I love lantana. It comes in several different shades and loves the heat. Here in Tennessee it is a perennial, although last year's plant often doesn't appear until early July and then doesn't flower until late August. You have to remember where you planted them. You can also winter these easily by bringing a few plants inside in pots. (Be aware, though, as they tend to smell like cat pee and you'll keep trying to figure out where that bad cat peed.) Lantanas are extremely heat resistant and don't need huge amounts of water. They are really stunning in autumn.
I've heard some people say they hate chrysanthemums, but I think they are fabulous for fall color. Each year I buy several plants that claim to be winter hardy, but I rarely have any survive. I'm sure it's a combination of our bad soil and my lack of watering skills. The one above has done well for a few years thus far. Back in Iowa, our 'mums were outrageously prolific, and I'm still aiming for that profusion one of these years.

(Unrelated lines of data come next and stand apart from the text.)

Relaxed structures from a DFT study of these cases:
- a single Pt adatom on monolayer WSe2
- a 2-atom Pt cluster on monolayer WSe2
- a 3-atom Pt cluster on monolayer WSe2
- a 4-atom Pt cluster on monolayer WSe2
- a 5-atom Pt cluster on monolayer WSe2
- a 6-atom Pt cluster on monolayer WSe2

They can include metastable forms and reference structures, such as a clean host or a free molecule. Learned potentials proposed many of the starting structures, and made any amorphous part.

A slab (PtSe32W16), relaxed in r2SCAN+rVV10:
49
Lattice="13.1976 0 0 6.5988 11.4295 0 0 0 21.8" pbc="T T F"
Se 8.249 0.947 1.979
Se 4.945 0.955 1.993
Se 11.551 0.955 1.992
Se 6.591 3.807 1.978
Se 9.906 3.807 1.978
Se 4.942 6.662 1.978
Se 8.248 6.667 1.977
Se 11.555 6.662 1.978
Se 14.847 6.663 1.993
Se 6.6 9.533 1.978
Se 9.897 9.533 1.978
Se 13.203 9.527 1.979
Se 16.492 9.527 1.979
Se 1.65 0.991 2.071
Se 3.266 3.79 2.072
Se 13.231 3.79 2.071
W 8.248 2.857 3.637
W 6.599 5.715 3.643
W 9.898 5.715 3.643
W 4.949 8.572 3.637
W 8.248 8.572 3.643
W 11.548 8.572 3.637
W 6.599 0 3.651
W 9.898 0 3.651
W 4.976 2.846 3.67
W 11.521 2.846 3.67
W 13.194 5.743 3.67
W 16.5 5.743 3.67
W 14.847 8.572 3.651
W 9.921 11.412 3.67
W 19.773 11.412 3.67
W 1.649 2.857 3.772
Se 4.962 0.945 5.334
Se 11.535 0.945 5.334
Se 8.248 0.954 5.309
Se 6.63 3.814 5.315
Se 9.867 3.814 5.315
Se 4.968 6.692 5.315
Se 8.249 6.667 5.305
Se 11.529 6.692 5.315
Se 14.847 6.682 5.334
Se 6.587 9.496 5.315
Se 9.91 9.496 5.315
Se 13.197 9.524 5.309
Se 16.498 9.524 5.309
Se 1.65 0.754 5.408
Se 3.472 3.909 5.408
Se 13.025 3.909 5.408
Pt 1.65 2.858 6.539

A slab (PtSe32W16), relaxed in PBEsol:
49
Lattice="13.0828 0 0 6.5414 11.33 0 0 0 21.6103" pbc="T T F"
Se 8.177 0.937 1.939
Se 6.533 3.774 1.937
Se 9.821 3.774 1.938
Se 4.9 6.603 1.937
Se 8.177 6.609 1.938
Se 11.454 6.603 1.937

This is a barrow full of pyracantha branches. I had to do some trimming yesterday. The tree was so loaded with berries and branches that it covered half of the picnic table and blocked a pathway into the backyard. It seems decoratively criminal to toss out all of these beautiful berries, but I have already loaded vases full inside the house and out. And there are plenty more where those came from.
By this weekend it looks like our rosebushes will flower again, and the dogwoods are just starting to turn and put out their pretty red berries. In just another month we'll be in the midst of the oranges, reds, and yellows of late October in Tennessee.